Exercise details:
Look below for the line containing "284 1/cm | - |"; from there, print each line exactly up to and including the line containing "0.082 μ_B | - |", and stop.

Collected data:
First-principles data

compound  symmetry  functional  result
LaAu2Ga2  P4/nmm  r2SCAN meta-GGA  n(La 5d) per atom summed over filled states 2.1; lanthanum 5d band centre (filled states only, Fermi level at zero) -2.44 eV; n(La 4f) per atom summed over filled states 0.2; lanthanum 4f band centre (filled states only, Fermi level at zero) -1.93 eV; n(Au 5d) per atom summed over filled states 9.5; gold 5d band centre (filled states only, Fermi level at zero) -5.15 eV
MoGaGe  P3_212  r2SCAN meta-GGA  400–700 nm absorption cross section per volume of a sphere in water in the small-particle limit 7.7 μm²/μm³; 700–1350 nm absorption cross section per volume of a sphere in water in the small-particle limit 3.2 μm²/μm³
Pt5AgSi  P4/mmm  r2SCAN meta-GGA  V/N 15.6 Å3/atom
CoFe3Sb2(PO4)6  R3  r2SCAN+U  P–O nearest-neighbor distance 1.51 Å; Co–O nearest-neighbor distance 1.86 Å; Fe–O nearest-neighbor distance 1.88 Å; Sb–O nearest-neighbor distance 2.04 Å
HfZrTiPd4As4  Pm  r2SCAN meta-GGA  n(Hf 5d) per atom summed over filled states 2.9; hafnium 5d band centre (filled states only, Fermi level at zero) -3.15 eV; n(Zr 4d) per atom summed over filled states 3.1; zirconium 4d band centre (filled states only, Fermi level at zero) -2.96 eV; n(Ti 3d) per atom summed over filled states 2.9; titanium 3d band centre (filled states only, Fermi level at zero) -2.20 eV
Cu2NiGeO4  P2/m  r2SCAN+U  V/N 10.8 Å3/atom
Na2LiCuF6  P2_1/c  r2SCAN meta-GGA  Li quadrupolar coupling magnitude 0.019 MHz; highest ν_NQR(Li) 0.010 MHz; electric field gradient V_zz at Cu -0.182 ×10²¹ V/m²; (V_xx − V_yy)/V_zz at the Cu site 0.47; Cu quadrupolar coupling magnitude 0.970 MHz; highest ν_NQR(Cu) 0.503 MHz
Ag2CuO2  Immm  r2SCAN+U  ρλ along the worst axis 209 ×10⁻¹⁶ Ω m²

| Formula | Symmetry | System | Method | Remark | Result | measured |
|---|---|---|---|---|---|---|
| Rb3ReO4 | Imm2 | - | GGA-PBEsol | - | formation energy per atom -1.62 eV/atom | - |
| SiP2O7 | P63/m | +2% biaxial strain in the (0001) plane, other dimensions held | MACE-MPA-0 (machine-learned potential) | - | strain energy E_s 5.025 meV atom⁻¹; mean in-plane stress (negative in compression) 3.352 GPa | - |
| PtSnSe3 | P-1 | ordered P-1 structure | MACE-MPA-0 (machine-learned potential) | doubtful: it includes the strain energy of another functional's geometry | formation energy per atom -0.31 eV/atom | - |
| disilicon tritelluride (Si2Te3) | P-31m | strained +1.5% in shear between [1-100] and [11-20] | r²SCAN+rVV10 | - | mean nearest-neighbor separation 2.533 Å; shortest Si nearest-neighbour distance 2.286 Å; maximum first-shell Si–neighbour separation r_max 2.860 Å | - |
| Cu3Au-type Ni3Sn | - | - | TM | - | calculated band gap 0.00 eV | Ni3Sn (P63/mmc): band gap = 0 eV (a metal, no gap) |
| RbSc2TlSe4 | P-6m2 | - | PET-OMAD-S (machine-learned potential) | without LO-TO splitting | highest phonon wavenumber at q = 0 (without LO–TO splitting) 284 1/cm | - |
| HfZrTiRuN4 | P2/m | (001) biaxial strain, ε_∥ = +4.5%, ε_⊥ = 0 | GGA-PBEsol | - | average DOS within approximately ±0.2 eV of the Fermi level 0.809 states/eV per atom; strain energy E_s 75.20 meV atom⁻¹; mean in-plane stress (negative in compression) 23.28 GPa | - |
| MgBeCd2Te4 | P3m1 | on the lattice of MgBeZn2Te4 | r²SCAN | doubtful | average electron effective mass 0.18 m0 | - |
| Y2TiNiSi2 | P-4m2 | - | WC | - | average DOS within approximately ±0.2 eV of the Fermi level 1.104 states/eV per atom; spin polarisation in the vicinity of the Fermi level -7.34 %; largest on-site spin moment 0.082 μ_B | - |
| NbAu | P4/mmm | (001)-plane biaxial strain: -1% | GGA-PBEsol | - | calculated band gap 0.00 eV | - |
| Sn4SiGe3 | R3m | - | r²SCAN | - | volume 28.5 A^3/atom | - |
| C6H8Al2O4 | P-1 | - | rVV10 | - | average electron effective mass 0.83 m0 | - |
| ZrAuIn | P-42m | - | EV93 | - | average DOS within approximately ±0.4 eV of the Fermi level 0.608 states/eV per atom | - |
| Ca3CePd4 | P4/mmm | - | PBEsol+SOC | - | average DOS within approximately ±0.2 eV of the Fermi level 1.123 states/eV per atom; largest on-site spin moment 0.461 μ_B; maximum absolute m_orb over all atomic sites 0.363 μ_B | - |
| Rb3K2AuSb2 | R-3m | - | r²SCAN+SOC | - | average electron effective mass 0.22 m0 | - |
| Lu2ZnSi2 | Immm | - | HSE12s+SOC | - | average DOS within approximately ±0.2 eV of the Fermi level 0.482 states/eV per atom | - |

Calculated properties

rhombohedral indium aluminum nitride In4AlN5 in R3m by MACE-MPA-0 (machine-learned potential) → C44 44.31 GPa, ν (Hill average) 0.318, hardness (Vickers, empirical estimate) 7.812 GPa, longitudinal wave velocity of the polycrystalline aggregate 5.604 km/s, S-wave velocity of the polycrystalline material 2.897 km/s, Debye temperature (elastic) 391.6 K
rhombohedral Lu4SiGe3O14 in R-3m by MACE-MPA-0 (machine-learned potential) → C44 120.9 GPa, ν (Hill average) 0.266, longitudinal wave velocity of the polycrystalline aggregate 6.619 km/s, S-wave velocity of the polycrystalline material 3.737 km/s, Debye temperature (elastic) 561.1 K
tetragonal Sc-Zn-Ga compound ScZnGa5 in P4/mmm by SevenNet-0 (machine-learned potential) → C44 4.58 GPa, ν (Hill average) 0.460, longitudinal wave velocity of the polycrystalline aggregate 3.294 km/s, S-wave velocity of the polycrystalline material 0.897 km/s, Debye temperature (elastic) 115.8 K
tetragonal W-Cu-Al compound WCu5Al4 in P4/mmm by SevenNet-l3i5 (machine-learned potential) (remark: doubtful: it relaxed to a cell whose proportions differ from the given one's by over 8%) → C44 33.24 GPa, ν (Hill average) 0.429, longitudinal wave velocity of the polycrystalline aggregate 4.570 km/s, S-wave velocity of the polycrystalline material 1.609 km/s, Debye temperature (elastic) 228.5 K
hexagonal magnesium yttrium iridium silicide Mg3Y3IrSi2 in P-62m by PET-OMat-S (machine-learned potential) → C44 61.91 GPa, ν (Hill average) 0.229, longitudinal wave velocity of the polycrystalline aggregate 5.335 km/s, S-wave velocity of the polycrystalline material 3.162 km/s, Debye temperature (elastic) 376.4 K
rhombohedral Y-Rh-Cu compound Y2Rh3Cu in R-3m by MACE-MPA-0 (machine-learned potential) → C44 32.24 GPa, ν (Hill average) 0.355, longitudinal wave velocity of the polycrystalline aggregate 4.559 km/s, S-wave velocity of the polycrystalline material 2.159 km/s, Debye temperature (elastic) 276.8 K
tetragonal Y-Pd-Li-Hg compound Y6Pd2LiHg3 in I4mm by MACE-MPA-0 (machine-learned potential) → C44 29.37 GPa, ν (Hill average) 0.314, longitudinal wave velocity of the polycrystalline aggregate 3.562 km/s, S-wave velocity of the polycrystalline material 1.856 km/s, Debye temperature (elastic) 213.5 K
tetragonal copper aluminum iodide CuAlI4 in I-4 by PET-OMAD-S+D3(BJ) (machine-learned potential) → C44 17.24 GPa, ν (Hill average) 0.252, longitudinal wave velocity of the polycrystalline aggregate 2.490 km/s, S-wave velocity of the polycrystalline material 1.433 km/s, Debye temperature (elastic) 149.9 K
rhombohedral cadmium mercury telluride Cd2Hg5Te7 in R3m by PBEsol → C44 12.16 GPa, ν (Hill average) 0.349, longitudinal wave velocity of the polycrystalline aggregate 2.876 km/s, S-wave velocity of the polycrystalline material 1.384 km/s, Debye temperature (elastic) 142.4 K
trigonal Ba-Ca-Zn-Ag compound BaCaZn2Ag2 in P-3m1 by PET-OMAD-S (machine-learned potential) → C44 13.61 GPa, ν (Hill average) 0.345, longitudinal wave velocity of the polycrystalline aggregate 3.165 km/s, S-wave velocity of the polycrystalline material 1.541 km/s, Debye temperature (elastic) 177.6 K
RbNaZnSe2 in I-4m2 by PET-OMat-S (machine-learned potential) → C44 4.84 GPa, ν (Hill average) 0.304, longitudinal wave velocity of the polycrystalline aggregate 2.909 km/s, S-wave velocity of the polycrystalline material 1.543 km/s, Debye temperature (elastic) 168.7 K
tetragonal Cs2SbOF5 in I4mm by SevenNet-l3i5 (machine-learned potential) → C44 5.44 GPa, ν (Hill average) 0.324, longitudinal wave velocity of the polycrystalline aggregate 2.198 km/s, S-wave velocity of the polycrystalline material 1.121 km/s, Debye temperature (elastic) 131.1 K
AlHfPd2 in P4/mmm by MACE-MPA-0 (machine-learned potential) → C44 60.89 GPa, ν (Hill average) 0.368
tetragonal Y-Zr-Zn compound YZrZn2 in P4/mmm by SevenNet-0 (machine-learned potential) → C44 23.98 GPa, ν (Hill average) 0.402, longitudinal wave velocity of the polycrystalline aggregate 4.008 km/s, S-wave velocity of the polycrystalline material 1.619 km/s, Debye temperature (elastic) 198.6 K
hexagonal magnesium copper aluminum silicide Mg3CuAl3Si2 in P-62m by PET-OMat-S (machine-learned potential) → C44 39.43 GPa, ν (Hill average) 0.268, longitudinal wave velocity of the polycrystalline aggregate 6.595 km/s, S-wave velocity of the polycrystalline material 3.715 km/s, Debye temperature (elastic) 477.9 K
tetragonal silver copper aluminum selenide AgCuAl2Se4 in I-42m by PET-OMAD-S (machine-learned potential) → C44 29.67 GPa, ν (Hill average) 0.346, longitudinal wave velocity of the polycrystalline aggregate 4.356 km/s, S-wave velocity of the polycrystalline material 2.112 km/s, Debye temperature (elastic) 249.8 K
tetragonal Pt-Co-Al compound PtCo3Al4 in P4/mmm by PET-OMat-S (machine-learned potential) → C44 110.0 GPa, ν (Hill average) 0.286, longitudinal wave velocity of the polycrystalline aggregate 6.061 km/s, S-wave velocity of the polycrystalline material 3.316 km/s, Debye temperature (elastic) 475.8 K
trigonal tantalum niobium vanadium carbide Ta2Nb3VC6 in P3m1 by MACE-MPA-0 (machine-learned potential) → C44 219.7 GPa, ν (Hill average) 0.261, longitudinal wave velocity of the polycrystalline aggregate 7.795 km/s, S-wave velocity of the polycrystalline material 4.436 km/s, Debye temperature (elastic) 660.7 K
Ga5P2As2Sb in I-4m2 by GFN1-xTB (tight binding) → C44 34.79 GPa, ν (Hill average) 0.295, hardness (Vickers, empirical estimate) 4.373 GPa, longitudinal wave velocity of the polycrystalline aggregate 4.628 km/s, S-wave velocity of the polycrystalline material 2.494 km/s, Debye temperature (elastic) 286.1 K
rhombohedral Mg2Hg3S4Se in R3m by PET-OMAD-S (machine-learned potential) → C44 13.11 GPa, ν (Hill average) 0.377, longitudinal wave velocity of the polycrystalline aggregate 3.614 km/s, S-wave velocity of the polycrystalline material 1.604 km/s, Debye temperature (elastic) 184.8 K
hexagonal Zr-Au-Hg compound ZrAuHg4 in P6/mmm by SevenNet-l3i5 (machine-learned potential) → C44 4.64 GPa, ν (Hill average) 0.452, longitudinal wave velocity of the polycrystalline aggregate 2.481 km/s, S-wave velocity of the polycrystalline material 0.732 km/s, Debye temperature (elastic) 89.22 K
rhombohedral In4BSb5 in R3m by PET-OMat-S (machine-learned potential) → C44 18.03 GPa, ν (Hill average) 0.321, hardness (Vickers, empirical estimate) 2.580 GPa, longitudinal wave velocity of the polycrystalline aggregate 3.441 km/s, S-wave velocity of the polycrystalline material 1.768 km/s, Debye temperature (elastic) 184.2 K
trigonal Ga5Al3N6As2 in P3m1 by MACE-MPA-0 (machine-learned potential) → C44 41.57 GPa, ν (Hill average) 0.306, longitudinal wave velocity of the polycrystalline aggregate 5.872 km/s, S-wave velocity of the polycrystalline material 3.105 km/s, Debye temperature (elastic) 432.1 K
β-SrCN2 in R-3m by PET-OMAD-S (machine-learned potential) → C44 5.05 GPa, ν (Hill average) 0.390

Result for this task:
| RbSc2TlSe4 | P-6m2 | - | PET-OMAD-S (machine-learned potential) | without LO-TO splitting | highest phonon wavenumber at q = 0 (without LO–TO splitting) 284 1/cm | - |
| HfZrTiRuN4 | P2/m | (001) biaxial strain, ε_∥ = +4.5%, ε_⊥ = 0 | GGA-PBEsol | - | average DOS within approximately ±0.2 eV of the Fermi level 0.809 states/eV per atom; strain energy E_s 75.20 meV atom⁻¹; mean in-plane stress (negative in compression) 23.28 GPa | - |
| MgBeCd2Te4 | P3m1 | on the lattice of MgBeZn2Te4 | r²SCAN | doubtful | average electron effective mass 0.18 m0 | - |
| Y2TiNiSi2 | P-4m2 | - | WC | - | average DOS within approximately ±0.2 eV of the Fermi level 1.104 states/eV per atom; spin polarisation in the vicinity of the Fermi level -7.34 %; largest on-site spin moment 0.082 μ_B | - |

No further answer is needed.